Audiences were attentive and enthusiastic. Listeners, poets and non-poets alike, visibly and audibly reacted to the poetry. They jiggled, swayed, clapped, whistled, sighed, laughed, wept. This responsiveness was wonderful, creating an air of celebration, commitment and mutuality. On the final evening, a crowd of 2-3000 people gathered in Granada’s main plaza to listen to our work.
What’s the value for a poet in attending a festival like this? Certainly there’s no money in it – this is not one of the festivals that attracts target funding from the NZ Book Council or Creative New Zealand. Consequently, accepting an invitation to read is financially costly, though the festival pays accommodation, food and internal travel for the duration of your stay in Nicaragua. However, the benefits are huge, both personally and for NZ poetry. The networking opportunities are there for the taking. As a direct result of contacts made in Nicaragua, my work is being translated into other languages for publication overseas.
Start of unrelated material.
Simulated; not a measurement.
{"formula": "LaAgSb2", "space_group": "P4/nmm", "property": "Sommerfeld coefficient", "units": {"Sommerfeld coefficient": "mJ/(mol K²)"}, "notes": ["A measured coefficient includes the enhancement of the electrons' mass by phonons and by spin fluctuations.", "A value from a ground state's bands leaves out spin–orbit coupling.", "The starting structure is a calculated one from the Materials Project, with 8 atoms in the primitive cell.", "A method without structure_from relaxed the crystal itself. Its time sums all of its runs on this crystal, with any search of magnetic orders. A method with structure_from starts from that ground state, whose runs its time leaves out, and so does one with relaxed_again_from, which then relaxes the crystal by its own method. Runs on elements and free atoms, which many crystals share, are mostly left out too. Machines differ, so like runs' times can differ severalfold. K-points are counted before symmetry."], "measured": [{"quantity": "Sommerfeld coefficient", "value": 1.95, "conditions": "within the charge-density-wave state, above 1 K, by relaxation calorimetry, on a single crystal", "source": "Akiba et al., arXiv:2210.07175, 2022"}], "calculated": {"the local density approximation": [{"method": "LDA's bands alone, averaged over about 0.1 eV", "program": "our DFT code", "values": {"Sommerfeld coefficient": 2.7}, "minus_measured": {"Sommerfeld coefficient": 0.75}, "vCPU_hours": 0.066, "longest_run": "Our DFT code, LDA single point with band energies (8 atoms, 256 k-points, bands at 115 k-points): 14 s on 4 vCPUs (AMD EPYC)"}], "GGAs": [{"method": "AM05's bands alone, averaged over about 0.1 eV", "program": "VASP 6.6.1", "values": {"Sommerfeld coefficient": 2.58}, "minus_measured": {"Sommerfeld coefficient": 0.63}}, {"method": "BLYP's bands alone, averaged over about 0.1 eV", "program": "our DFT code", "values": {"Sommerfeld coefficient": 2.5}, "minus_measured": {"Sommerfeld coefficient": 0.55}, "vCPU_hours": 0.18, "longest_run": "Our DFT code, BLYP single point with band energies (8 atoms, 196 k-points, bands at 63 k-points): 28 s on 4 vCPUs (Intel Xeon)"}, {"method": "PBE's bands alone, averaged over about 0.1 eV", "program": "our DFT code", "values": {"Sommerfeld coefficient": 2.28}, "minus_measured": {"Sommerfeld coefficient": 0.33}, "vCPU_hours": 0.077, "longest_run": "Our DFT code, PBE single point with band energies (8 atoms, 200 k-points, bands at 121 k-points): 13 s on 4 vCPUs (AMD EPYC)"}, {"method": "PBEsol's bands alone, averaged over about 0.1 eV", "program": "our DFT code", "values": {"Sommerfeld coefficient": 2.63}, "minus_measured": {"Sommerfeld coefficient": 0.68}, "vCPU_hours": 0.1, "longest_run": "Our DFT code, PBEsol single point with band energies (8 atoms, 256 k-points, bands at 121 k-points): 48 s on 4 vCPUs (Intel Xeon)"}, {"method": "revPBE's bands alone, averaged over about 0.1 eV", "program": "our DFT code", "values": {"Sommerfeld coefficient": 2.68}, "minus_measured": {"Sommerfeld coefficient": 0.73}, "vCPU_hours": 0.15, "longest_run": "Our DFT code, revPBE single point (8 atoms, 144 k-points, spin-polarised, light settings): 20 s on 4 vCPUs (Intel Xeon)"}, {"method": "RPBE's bands alone, averaged over about 0.1 eV", "program": "our DFT code", "values": {"Sommerfeld coefficient": 2.67}, "minus_measured": {"Sommerfeld coefficient": 0.72}, "vCPU_hours": 0.14, "longest_run": "Our DFT code, RPBE single point (8 atoms, 144 k-points, spin-polarised, light settings): 20 s on 4 vCPUs (Intel Xeon)"}], "GGAs with dispersion forces": [{"method": "BEEF-vdW's bands alone, averaged over about 0.1 eV", "program": "VASP 6.6.1", "values": {"Sommerfeld coefficient": 3.08}, "minus_measured": {"Sommerfeld coefficient": 1.13}}, {"method": "optB86b-vdW's bands alone, averaged over about 0.1 eV", "program": "VASP 6.6.1", "values": {"Sommerfeld coefficient": 2.63}, "minus_measured": {"Sommerfeld coefficient": 0.68}}, {"method": "optB88-vdW's bands alone, averaged over about 0.1 eV", "program": "VASP 6.6.1", "values": {"Sommerfeld coefficient": 2.74}, "minus_measured": {"Sommerfeld coefficient": 0.79}}, {"method": "PBE+D3's bands alone, averaged over about 0.1 eV", "program": "our DFT code", "values": {"Sommerfeld coefficient": 2.79}, "minus_measured": {"Sommerfeld coefficient": 0.84}, "vCPU_hours": 0.068, "longest_run": "Our DFT code, PBE+D3 single point with band energies (8 atoms, 256 k-points, bands at 121 k-points): 13 s on 4 vCPUs (AMD EPYC)"}, {"method": "rev-vdW-DF2's bands alone, averaged over about 0.1 eV", "program": "VASP 6.6.1", "values": {"Sommerfeld coefficient": 2.45}, "minus_measured": {"Sommerfeld coefficient": 0.5}}, {"method": "revPBE+D3's bands alone, averaged over about 0.1 eV", "program": "our DFT code", "values": {"Sommerfeld coefficient": 2.99}, "minus_measured": {"Sommerfeld coefficient": 1.04}, "vCPU_hours": 0.11, "longest_run": "Our DFT code, revPBE+D3 single point with band energies (8 atoms, 256 k-points, bands at 115 k-points): 46 s on 4 vCPUs (Intel Xeon)"}, {"method": "rVV10's bands alone, averaged over about 0.1 eV", "program": "VASP 6.6.1", "values": {"Sommerfeld coefficient": 3.07}, "minus_measured": {"Sommerfeld coefficient": 1.12}}, {"method": "vdW-DF-cx's bands alone, averaged over about 0.1 eV", "program": "VASP 6.6.1", "values": {"Sommerfeld coefficient": 2.64}, "minus_measured": {"Sommerfeld coefficient": 0.69}}, {"method": "vdW-DF2's bands alone, averaged over about 0.1 eV", "program": "VASP 6.6.1", "values": {"Sommerfeld coefficient": 3.13}, "minus_measured": {"Sommerfeld coefficient": 1.18}}, {"method": "vdW-DF3-opt2's bands alone, averaged over about 0.1 eV", "program": "VASP 6.6.1", "values": {"Sommerfeld coefficient": 2.65}, "minus_measured": {"Sommerfeld coefficient": 0.7}}], "meta-GGAs": [{"method": "LAK's bands alone, averaged over about 0.1 eV", "program": "VASP 6.6.1", "values": {"Sommerfeld coefficient": 2.01}, "minus_measured": {"Sommerfeld coefficient": 0.06}}, {"method": "MS2's bands alone, averaged over about 0.1 eV", "program": "VASP 6.6.1", "values": {"Sommerfeld coefficient": 2.27}, "minus_measured": {"Sommerfeld coefficient": 0.32}}, {"method": "revTPSS's bands alone, averaged over about 0.1 eV", "program": "VASP 6.6.1", "values": {"Sommerfeld coefficient": 2.85}, "minus_measured": {"Sommerfeld coefficient": 0.9}}, {"method": "r²SCAN's bands alone, averaged over about 0.1 eV", "program": "our DFT code", "values": {"Sommerfeld coefficient": 1.57}, "minus_measured": {"Sommerfeld coefficient": -0.38}, "vCPU_hours": 0.14, "longest_run": "Our DFT code, r²SCAN relaxation (8 atoms, 196 k-points, 5 steps): 13 s on 4 vCPUs (AMD EPYC)"}, {"method": "r²SCAN's bands alone, averaged over about 0.1 eV", "program": "VASP 6.6.1", "values": {"Sommerfeld coefficient": 1.87}, "minus_measured": {"Sommerfeld coefficient": -0.08}}, {"method": "r²SCAN+D3's bands alone, averaged over about 0.1 eV", "program": "our DFT code", "values": {"Sommerfeld coefficient": 1.58}, "minus_measured": {"Sommerfeld coefficient": -0.37}, "vCPU_hours": 0.14, "longest_run": "Our DFT code, r²SCAN+D3 relaxation (8 atoms, 196 k-points, 6 steps): 14 s on 4 vCPUs (AMD EPYC)"}, {"method": "r²SCAN+D4's bands alone, averaged over about 0.1 eV", "program": "our DFT code", "values": {"Sommerfeld coefficient": 1.56}, "minus_measured": {"Sommerfeld coefficient": -0.39}, "vCPU_hours": 0.14, "longest_run": "Our DFT code, r²SCAN+D4 relaxation (8 atoms, 196 k-points, 5 steps): 15 s on 4 vCPUs (AMD EPYC)"}, {"method": "r²SCAN+rVV10's bands alone, averaged over about 0.1 eV", "program": "our DFT code", "values": {"Sommerfeld coefficient": 1.57}, "minus_measured": {"Sommerfeld coefficient": -0.38}, "vCPU_hours": 0.24, "longest_run": "Our DFT code, r²SCAN+rVV10 single point (8 atoms, 144 k-points, spin-polarised, light settings): 16 s on 4 vCPUs (AMD EPYC)"}, {"method": "SCAN's bands alone, averaged over about 0.1 eV", "program": "VASP 6.6.1", "values": {"Sommerfeld coefficient": 1.8}, "minus_measured": {"Sommerfeld coefficient": -0.15}}]}, "without_a_value": [{"methods": ["OFR2 in VASP"], "why": "Our set-up doesn't run it."}]}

The Spanish language opportunities alone are mind-boggling. I encountered genuine interest in what is happening in contemporary NZ poetry, coupled with a desire on the part of international poets to be read here (an outcome I’m keen to promote). The exchange of information and ideas stretched us all. My outlook has shifted: yes I’m a New Zealand poet, but I’m also a Poeta del Mundo. As are we all. Viva la poesia!